TASK DESCRIPTION
Say how many lines in the following data hold the word "study". Write nothing but that number.

RECORDS TO USE

Relaxed structures from a DFT study of an O vacancy in amorphous In-Zn oxide (In:Zn = 1:3)

They can include metastable forms and reference structures, such as a clean host or a free molecule. Learned potentials proposed many of the starting structures, and made any amorphous part.

A periodic cell (In18O80Zn54, charge +2), relaxed in r2SCAN:
152
Lattice="12.3963 0 0 0 12.3963 0 0 0 12.3963" pbc="T T T"
O 3.934 9.855 0.006
O 2.462 4.625 0.1
Zn 5.386 2.153 0.17
In 10.121 6.83 0.181
O 1.806 7.286 0.204
O 11.114 8.754 0.193
O 1.547 1.548 0.354
O 10.318 2.165 0.366
Zn 7.209 4.534 0.383
Zn 5.235 11.303 0.5
O 9.07 5.04 0.62
Zn 7.255 8.897 0.706
Zn 0.644 5.673 0.941
Zn 3.336 8.24 0.997
O 4.725 6.77 1.124
Zn 12.217 2.049 1.204
O 1.254 10.218 1.17
O 4.589 0.711 1.258
Zn 8.584 2.178 1.288
O 5.563 3.907 1.418
Zn 12.248 11.533 1.39
O 8.749 8.094 1.545
In 3.753 4.919 1.655
O 6.573 10.409 1.653
Zn 2.717 0.958 1.822
O 12.073 3.865 1.828
O 11.446 6.543 1.975
Zn 10.519 9.053 2.023
In 8.38 11.266 2.183
O 10.46 10.996 2.319
In 10.211 4.615 2.353
O 7.772 0.827 2.475
O 1.972 5.438 2.629
O 12.256 0.665 2.653
Zn 5.783 0.793 2.753
O 8.507 3.377 2.945
O 6.957 6.064 2.886
O 3.473 8.421 2.977
Zn 2.028 9.922 2.991
O 2.389 2.436 3.239
In 5.332 7.391 3.195
Zn 0.979 3.87 3.283
O 2.35 11.906 3.28
In 6.506 4.133 3.457
In 8.433 7.358 3.603
Zn 10.994 12.106 3.848
O 5.443 2.42 3.895
O 10.188 8.536 3.853
O 0.957 8.504 4.016
Zn 8.471 1.807 4.097
O 9.931 5.7 4.089
In 2.391 6.862 4.116
In 11.681 7.028 4.125
O 5.581 11.858 4.178
In 1.139 1.051 4.332
O 4.284 5.843 4.297
O 6.699 8.518 4.3
O 8.533 10.994 4.593
Zn 3.673 2.812 4.673
Zn 3.714 11.604 4.655
O 10.105 1.085 4.834
O 0.068 2.974 4.822
Zn 6.618 10.393 4.759
O 0.808 5.93 5.205
Zn 5.773 1.024 5.431
O 11.836 10.951 5.352
Zn 8.653 5.078 5.486
In 10.084 9.8 5.51
O 2.914 10.12 5.548
O 3.883 0.992 5.591
O 6.697 4.411 5.611
O 8.377 6.937 5.769
O 7.531 1.416 5.881
Zn 10.858 2.543 5.883
Zn 8.862 0.025 6.01
In 0.932 9.47 5.969
Zn 0.944 4.126 6.122
Zn 5.038 5.329 6.166
O 11.533 8.032 6.202
O 2.826 3.531 6.334
O 1.123 0.727 6.378
O 9.35 3.7 6.534
In 6.992 8.143 6.727
O 5.89 9.989 6.688
O 5.051 7.225 6.83
Zn 7.476 3.094 6.947
In 3.924 8.971 6.916
Zn 9.871 7.327 6.976
O 8.925 9.119 7.12
Zn 0.399 6.674 7.172
O 2.019 7.952 7.191
Zn 12.189 11.975 7.179
In 2.9 1.35 7.32
O 10.015 11.802 7.4
O 0.075 4.786 7.792
O 11.073 2.321 7.85
O 1.018 10.464 7.957
Zn 10.487 4.254 8.111
Zn 2.798 4.277 8.233
O 4.67 4.826 8.171
O 4.204 0.024 8.437
O 9.892 6.157 8.44
Zn 5.627 10.972 8.414
Zn 9.125 10.477 8.513
Zn 10.316 0.807 8.78
Zn 0.295 2.316 8.813
O 6.898 3.017 8.77
Zn 5.082 6.635 8.779
O 7.014 7.228 8.754
O 2.222 2.418 8.939
Zn 1.451 8.612 8.986
O 4.054 9.71 8.951
Zn 2.629 11.156 8.98
O 0.022 7.319 9.12
O 12.168 0.204 9.21
O 7.351 10.485 9.363
Zn 10.657 7.809 9.615
Zn 5.367 3.802 9.689
In 8.283 5.764 9.749
Zn 12.237 10.72 9.726
Zn 0.186 5.501 9.829
O 10.492 9.803 9.761
O 2.045 4.954 9.878
O 9.522 3.994 10.05
Zn 7.553 8.635 10.038
O 9.002 0.667 10.189
Zn 4.258 0.679 10.326
In 8.096 2.516 10.328
O 4.189 7.101 10.433
O 1.23 9.629 10.631
Zn 4.523 9.05 10.728
O 2.455 12.213 10.654
O 0.09 2.683 10.757
O 9.09 7.461 10.789
O 4.352 2.614 10.917
O 6.592 5.141 10.949
Zn 7.529 11.728 10.9
Zn 0.64 0.662 11.079
In 2.193 3.079 11.15
Zn 2.647 6.21 11.205
O 5.754 12.259 11.256
Zn 10.919 3.722 11.514
O 6.336 8.475 11.523
O 11.697 5.548 11.621
Zn 10.273 10.212 11.66
Zn 5.612 6.644 11.764
Zn 10.062 0.469 11.883
O 11.691 11.799 11.911
Zn 2.289 10.81 11.963
O 7.312 2.538 12.241
Zn 0.605 8.721 12.291
O 8.809 11.298 12.351

A periodic cell (In18O80Zn54, charge +2), relaxed in HSE06:
152
Lattice="12.3963 0 0 0 12.3963 0 0 0 12.3963" pbc="T T T"
Zn 5.461 1.939 0.033
O 2.488 4.616 0.084
In 10.124 6.82 0.194
O 1.812 7.283 0.197
O 11.107 8.744 0.2
O 1.547 1.551 0.359
O 10.325 2.164 0.364
Zn 7.195 4.518 0.382
Zn 5.224 11.294 0.516
O 9.067 5.046 0.646
Zn 7.257 8.89 0.721
Zn 0.653 5.679 0.95
Zn 3.348 8.229 0.993
O 4.744 6.771 1.129
Zn 12.217 2.052 1.223
O 1.25 10.213 1.169
O 4.585 0.684 1.284
Zn 8.595 2.206 1.292
Zn 12.241 11.527 1.387
O 5.592 3.926 1.46
In 3.789 4.91 1.609
O 8.746 8.073 1.553
O 6.599 10.424 1.639
Zn 2.719 0.963 1.834
O 12.061 3.869 1.85
O 11.45 6.546 1.989
Zn 10.499 9.04 2.03
In 8.386 11.298 2.14
O 10.441 10.987 2.31
In 10.211 4.632 2.365
O 7.777 0.837 2.465
O 2.025 5.414 2.609
O 12.247 0.65 2.661
Zn 5.78 0.811 2.771
O 6.938 6.071 2.945
O 8.516 3.381 2.957
O 3.465 8.412 2.966
Zn 2.025 9.92 2.99
In 5.312 7.38 3.225
O 2.379 2.418 3.258
Zn 0.99 3.872 3.282
O 2.337 11.902 3.299
In 6.514 4.126 3.455
In 8.415 7.366 3.61
Zn 10.979 12.089 3.849
O 5.449 2.427 3.917
O 10.174 8.527 3.863
O 0.953 8.496 4.021
Zn 8.472 1.802 4.098
O 9.916 5.717 4.085
In 2.372 6.855 4.086
In 11.667 7.031 4.133
O 5.574 11.858 4.184
In 1.124 1.052 4.326
O 6.687 8.525 4.277
O 4.255 5.902 4.359
O 8.546 10.995 4.599
Zn 3.669 2.79 4.683
Zn 6.627 10.395 4.738
Zn 3.703 11.608 4.671
O 10.107 1.084 4.83
O 0.069 2.968 4.823
O 0.797 5.92 5.16
Zn 5.778 1.017 5.432
O 11.816 10.921 5.358
Zn 8.631 5.088 5.473
In 10.07 9.787 5.506
O 3.89 0.988 5.614
O 6.694 4.411 5.606
O 2.913 10.107 5.561
O 8.357 6.951 5.773
O 7.535 1.414 5.886
Zn 10.854 2.545 5.882
Zn 8.869 0.024 6.003
In 0.931 9.462 5.961
Zn 0.938 4.132 6.113
Zn 5.05 5.354 6.172
O 11.527 8.015 6.197
O 2.808 3.513 6.344
O 1.121 0.703 6.358
O 9.353 3.723 6.528
In 6.994 8.154 6.74
O 5.888 9.976 6.676
Zn 7.487 3.095 6.942
O 5.067 7.243 6.861
In 3.917 8.956 6.911
Zn 9.855 7.328 6.97
O 8.923 9.129 7.119
Zn 0.393 6.677 7.164
O 2.01 7.955 7.179
Zn 12.185 11.962 7.173
In 2.874 1.351 7.306
O 10.008 11.812 7.409
O 0.071 4.802 7.779
O 11.076 2.337 7.851
O 1.003 10.453 7.951
Zn 10.488 4.274 8.097
Zn 2.808 4.26 8.238
O 4.675 4.824 8.176
O 4.185 0.011 8.417
Zn 5.614 10.96 8.377
O 9.886 6.18 8.451
Zn 9.119 10.485 8.513
Zn 10.323 0.816 8.768
Zn 0.292 2.307 8.827
O 6.912 2.991 8.771
Zn 5.106 6.623 8.79
O 7.033 7.241 8.765
O 2.224 2.399 8.935
O 4.049 9.702 8.938
Zn 1.424 8.617 8.969
Zn 2.619 11.144 8.97
O 0.016 7.319 9.126
O 12.171 0.209 9.207
O 7.334 10.511 9.373
Zn 10.657 7.82 9.626
Zn 5.385 3.785 9.677
Zn 12.226 10.729 9.734
Zn 0.194 5.51 9.83
In 8.302 5.791 9.77
O 10.479 9.811 9.768
O 2.043 4.942 9.877
Zn 7.551 8.649 10.047
O 9.53 4.022 10.056
O 9.005 0.7 10.181
Zn 4.228 0.673 10.282
In 8.125 2.548 10.319
O 4.199 7.091 10.438
O 1.216 9.625 10.627
O 2.45 12.196 10.65
Zn 4.517 9.033 10.717
O 0.108 2.688 10.765
O 9.098 7.466 10.813
O 4.346 2.6 10.892
O 6.616 5.154 10.945
Zn 7.52 11.772 10.886
Zn 0.651 0.666 11.086
In 2.202 3.079 11.148
Zn 2.656 6.198 11.201
O 5.771 12.393 11.32
Zn 10.932 3.727 11.523
O 6.342 8.489 11.528
O 11.7 5.553 11.633
Zn 10.274 10.21 11.671
Zn 5.627 6.657 11.762
Zn 10.071 0.478 11.862
O 11.692 11.801 11.906
Zn 2.28 10.785 11.952
O 7.336 2.542 12.223
Zn 0.601 8.714 12.295
O 8.809 11.318 12.331
O 3.939 9.856 12.384

A periodic cell (In18O80Zn54, charge +2), relaxed in r2SCAN:
152
Lattice="12.3963 0 0 0 12.3963 0 0 0 12.3963" pbc="T T T"
O 3.054 4.389 0.117
O 3.885 9.855 0.086
O 1.489 1.594 0.202
In 10.009 6.922 0.228
O 1.709 7.117 0.206
O 11.107 8.745 0.208
Zn 5.505 2.177 0.295
O 10.419 2.289 0.294
Zn 7.241 4.527 0.415
O 9.137 5.023 0.609
Zn 7.422 9.009 0.559
Zn 5.17 11.22 0.748
Zn 3.252 8.164 0.83
Zn 8.649 2.14 1.129
Zn 0.502 5.809 1.087
O 1.147 10.22 1.088
Zn 12.223 2.131 1.204
O 4.676 6.76 1.191
O 4.676 0.703 1.328
Zn 12.14 11.509 1.38
O 5.755 3.775 1.481
O 8.736 8.06 1.611
Zn 2.773 1.034 1.772
O 12.117 3.976 1.801
O 6.487 10.238 1.822
In 3.917 4.842 1.913
O 7.867 0.668 2.125
O 11.367 6.65 2.121
Zn 10.568 8.964 2.105
In 8.376 11.092 2.112
O 10.441 10.935 2.332
In 10.242 4.662 2.45
O 12.168 0.717 2.596
O 1.963 5.514 2.656
O 3.323 8.624 2.715
Zn 5.912 0.655 2.828
O 8.633 3.355 2.765
Zn 2.048 10.09 2.86
In 5.303 7.757 3.035
O 6.799 6.106 3.058
O 2.389 2.484 3.171
O 2.386 12.015 3.19
Zn 1.014 3.932 3.281
In 6.586 4.053 3.5
In 8.356 7.336 3.685
Zn 8.412 1.686 3.808
Zn 10.848 12.181 3.797
In 2.236 7.114 3.938
O 4.49 4.488 3.979
O 10.076 8.575 3.968
O 0.824 8.659 4.046
O 6.524 2.039 4.074
In 1.113 1.111 4.213
O 9.968 5.656 4.237
In 11.593 7.131 4.307
O 6.721 8.573 4.308
O 5.533 11.858 4.329
O 4.109 7.143 4.746
O 8.493 11.134 4.66
Zn 3.629 11.828 4.74
O 9.903 1.132 4.806
O 0.056 3.043 4.786
Zn 3.544 3.045 4.779
Zn 6.638 10.407 4.815

Relaxed structures: Zn4S3Se

The amount of As in Zn4S3Se was varied, by putting it in place of one Se atom (site 1 of 2) in cells of 48 and 32 atoms. In each cell the atoms and the lattice relaxed.

As substituting for Se (site 1 of 2) in Zn4S3Se (P3m1), 16.7% As, relaxed in PBE (GPAW):
{"group": "P31m", "cell": {"a": 6.729, "c": 25.61}, "sites": [["As", "1a", 0, 0, 0.0366], ["S", "1a", 0, 0, 0.2845], ["S", "1a", 0, 0, 0.6504], ["S", "2b", "1/3", "2/3", 0.2849], ["S", "2b", "1/3", "2/3", 0.6506], ["S", "3c", 0, 0.3331, 0.4067], ["S", "3c", 0, 0.3347, 0.9052], ["S", "3c", 0, 0.6658, 0.1624], ["S", "3c", 0, 0.6666, 0.5286], ["Se", "2b", "1/3", "2/3", 0.0345], ["Se", "3c", 0, 0.6669, 0.7788], ["Zn", "1a", 0, 0, 0.131], ["Zn", "1a", 0, 0, 0.3765], ["Zn", "1a", 0, 0, 0.7421], ["Zn", "2b", "1/3", "2/3", 0.1329], ["Zn", "2b", "1/3", "2/3", 0.3769], ["Zn", "2b", "1/3", "2/3", 0.7423], ["Zn", "3c", 0, 0.3247, 0.9969], ["Zn", "3c", 0, 0.3332, 0.4987], ["Zn", "3c", 0, 0.666, 0.2546], ["Zn", "3c", 0, 0.6665, 0.6206], ["Zn", "3c", 0, 0.6679, 0.8754]]}

As substituting for Se (site 1 of 2) in Zn4S3Se (P3m1), 25% As, relaxed in PBE (GPAW):
32
Lattice="0 3.3596 1.9397 0 -3.3596 1.9397 51.3456 0 0" pbc="T T T"
Zn 6.575 0 0
S 8.919 0 0
Zn 15.946 0 0
S 18.297 0 0
Zn 22.234 0 0
As 24.71 0 0
Zn 32.355 0 0
S 34.706 0 0
Zn 41.722 0 0
S 44.079 0 0
Zn 47.98 0 0
Se 50.452 0 0
Zn 0.044 -1.12 1.94
S 2.389 -1.12 1.94
Zn 12.821 -1.12 1.94
S 15.171 -1.12 1.94
Zn 25.828 -1.12 1.94
S 28.173 -1.12 1.94
Zn 38.598 -1.12 1.94
S 40.954 -1.12 1.94
Zn 3.157 1.12 1.94
Se 5.628 1.12 1.94
Zn 9.695 1.12 1.94
S 12.045 1.12 1.94
Zn 19.077 1.12 1.94
S 21.432 1.12 1.94
Zn 28.942 1.12 1.94
Se 31.417 1.12 1.94
Zn 35.473 1.12 1.94
S 37.83 1.12 1.94
Zn 44.853 1.12 1.94
S 47.214 1.12 1.94

Relaxed structures from a DFT study of interstitial H near the interface of monoclinic HfO2(001) on amorphous SiO2

They can include metastable forms and reference structures, such as a clean host or a free molecule. Learned potentials proposed many of the starting structures, and made any amorphous part.

A periodic cell (HHf50O178Si39, charge +1), relaxed in r2SCAN:
268
Lattice="11.4649 0 0 0.1224 11.5557 0 0 0 26.6217" pbc="T T T"
O 10.484 1.84 0.113
O 0.521 4.076 0.056
O 2.888 8.627 0.097
O 7.941 8.83 0.113
O 3.444 11.316 0.086
O 1.165 6.728 0.21
O 6.165 4.147 0.294
O 2.79 2.293 0.501
O 9.644 5.312 0.52
O 0.598 9.309 0.503
O 7.463 0.257 0.616
Hf 5.694 11.405 0.651
O 5.457 7.007 0.779
Hf 3.544 6.772 0.976
Hf 10.004 9.017 0.973
Hf 0.784 2.235 1.214
Hf 7.766 4.495 1.237
Hf 9.131 0.787 1.402
Hf 4.73 3.18 1.351
Hf 2.413 10.096 1.545
Hf 0.133 5.583 1.576
Hf 6.827 7.997 1.677
O 1.197 0.314 1.777
O 8.316 2.692 1.816
O 3.626 4.883 1.762
O 5.857 9.74 1.891
O 10.641 7.361 2.011
O 5.48 1.453 2.344
O 10.138 10.694 2.411
O 0.92 3.778 2.54
O 7.757 6.173 2.463
O 3.3 8.364 2.582
O 10.823 1.752 2.738
O 8.62 8.677 2.737
O 6.305 4.032 2.82
O 1.698 6.279 2.81
O 3.854 10.968 2.794
O 3.55 2.846 3.227
O 10.33 5.12 3.232
O 8.144 0.56 3.29
O 1.245 9.734 3.268
O 5.901 7.591 3.507
Hf 0.219 0.003 3.647
Hf 7.149 2.302 3.675
Hf 2.639 4.617 3.682
Hf 9.505 6.977 3.712
Hf 4.849 9.359 3.749
Hf 3.983 1.057 4.022
Hf 10.869 3.357 4.142
Hf 1.783 7.938 4.124
Hf 8.679 10.31 4.101
Hf 6.333 5.696 4.162
O 1.946 0.786 4.414
O 8.863 3.04 4.511
O 4.334 5.405 4.475
O 6.67 10.031 4.477
O 11.239 7.557 4.581
O 5.876 1.317 5.038
O 1.317 3.639 5.092
O 8.229 5.934 5.117
O 10.559 10.553 5.063
O 3.66 8.25 5.171
O 11.149 1.469 5.327
O 6.606 3.784 5.384
O 2.074 6.088 5.409
O 8.966 8.395 5.4
O 4.389 10.723 5.371
O 3.608 2.047 5.912
O 1.38 8.992 5.921
O 8.292 11.313 5.948
O 10.51 4.397 5.958
O 5.974 6.605 6.065
Hf 1.599 1.745 6.265
Hf 8.491 4.065 6.331
Hf 10.87 8.64 6.346
Hf 6.298 10.966 6.305
Hf 3.945 6.37 6.363
Hf 9.918 0.427 6.714
Hf 5.333 2.744 6.707
Hf 3.126 9.655 6.747
Hf 0.785 5.087 6.759
Hf 7.71 7.367 6.792
O 4.369 4.526 7.118
O 6.749 9.152 7.147
O 2.163 11.453 7.056
O 8.994 2.247 7.153
O 11.344 6.888 7.26
O 6.232 1.052 7.678
O 1.659 3.381 7.692
O 10.899 10.292 7.671
O 8.597 5.677 7.762
O 4.034 7.965 7.787
O 0.117 1.31 7.903
O 7.038 3.641 7.979
O 2.463 5.939 8.027
O 4.799 10.521 7.977
O 9.37 8.217 8.091
O 2.007 9.289 8.512
O 8.858 0.09 8.584
O 4.301 2.427 8.566
O 11.162 4.746 8.61
O 6.699 7.067 8.7
Hf 1.092 11.107 8.85
Hf 7.915 1.886 8.907
Hf 3.349 4.223 8.935
Hf 5.695 8.829 8.984
Hf 10.259 6.544 9.077
Hf 4.727 0.589 9.309
Hf 0.14 2.919 9.304
Hf 7.148 5.222 9.391
Hf 2.552 7.556 9.435
Hf 9.397 9.841 9.42
O 2.719 0.229 9.695
O 5.137 4.936 9.791
O 7.408 9.551 9.826
O 9.639 2.439 9.897
O 0.56 7.117 9.987
O 6.622 0.834 10.289
O 2.019 3.158 10.255
O 11.284 10.127 10.269
O 0.428 1.033 10.411
O 9.002 5.395 10.369
O 4.453 7.752 10.408
O 7.341 3.324 10.525
O 2.867 5.584 10.601
O 5.124 10.218 10.616
O 9.74 7.961 10.823
O 4.336 1.569 11.11
O 2.174 8.842 11.098
O 11.266 3.868 11.227
O 9.037 10.889 11.291
Hf 2.3 1.341 11.416
O 6.778 6.181 11.515
Hf 9.222 3.69 11.58
Hf 4.784 5.91 11.577
Hf 0.205 8.259 11.709
Hf 7.059 10.493 11.68
Hf 10.672 0.174 11.793
Hf 6.154 2.214 11.814
Hf 1.547 4.608 11.977
Hf 3.858 9.386 12.021
O 5.093 3.928 12.408
O 2.825 11.121 12.447
O 1.554 6.831 12.539
Hf 8.423 7.075 12.456
O 7.56 8.839 12.547
O 9.676 1.713 12.826
O 2.595 2.955 12.772
O 0.171 10.114 12.779
O 7.246 0.702 12.919
O 0.824 0.865 12.886
O 7.658 3.122 13.036
O 4.116 7.558 12.978
O 9.416 5.047 13.058
O 5.353 10.625 13.148
O 3.338 5.265 13.242
O 10.559 7.184 13.23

RESPONSE TO THE TASK
2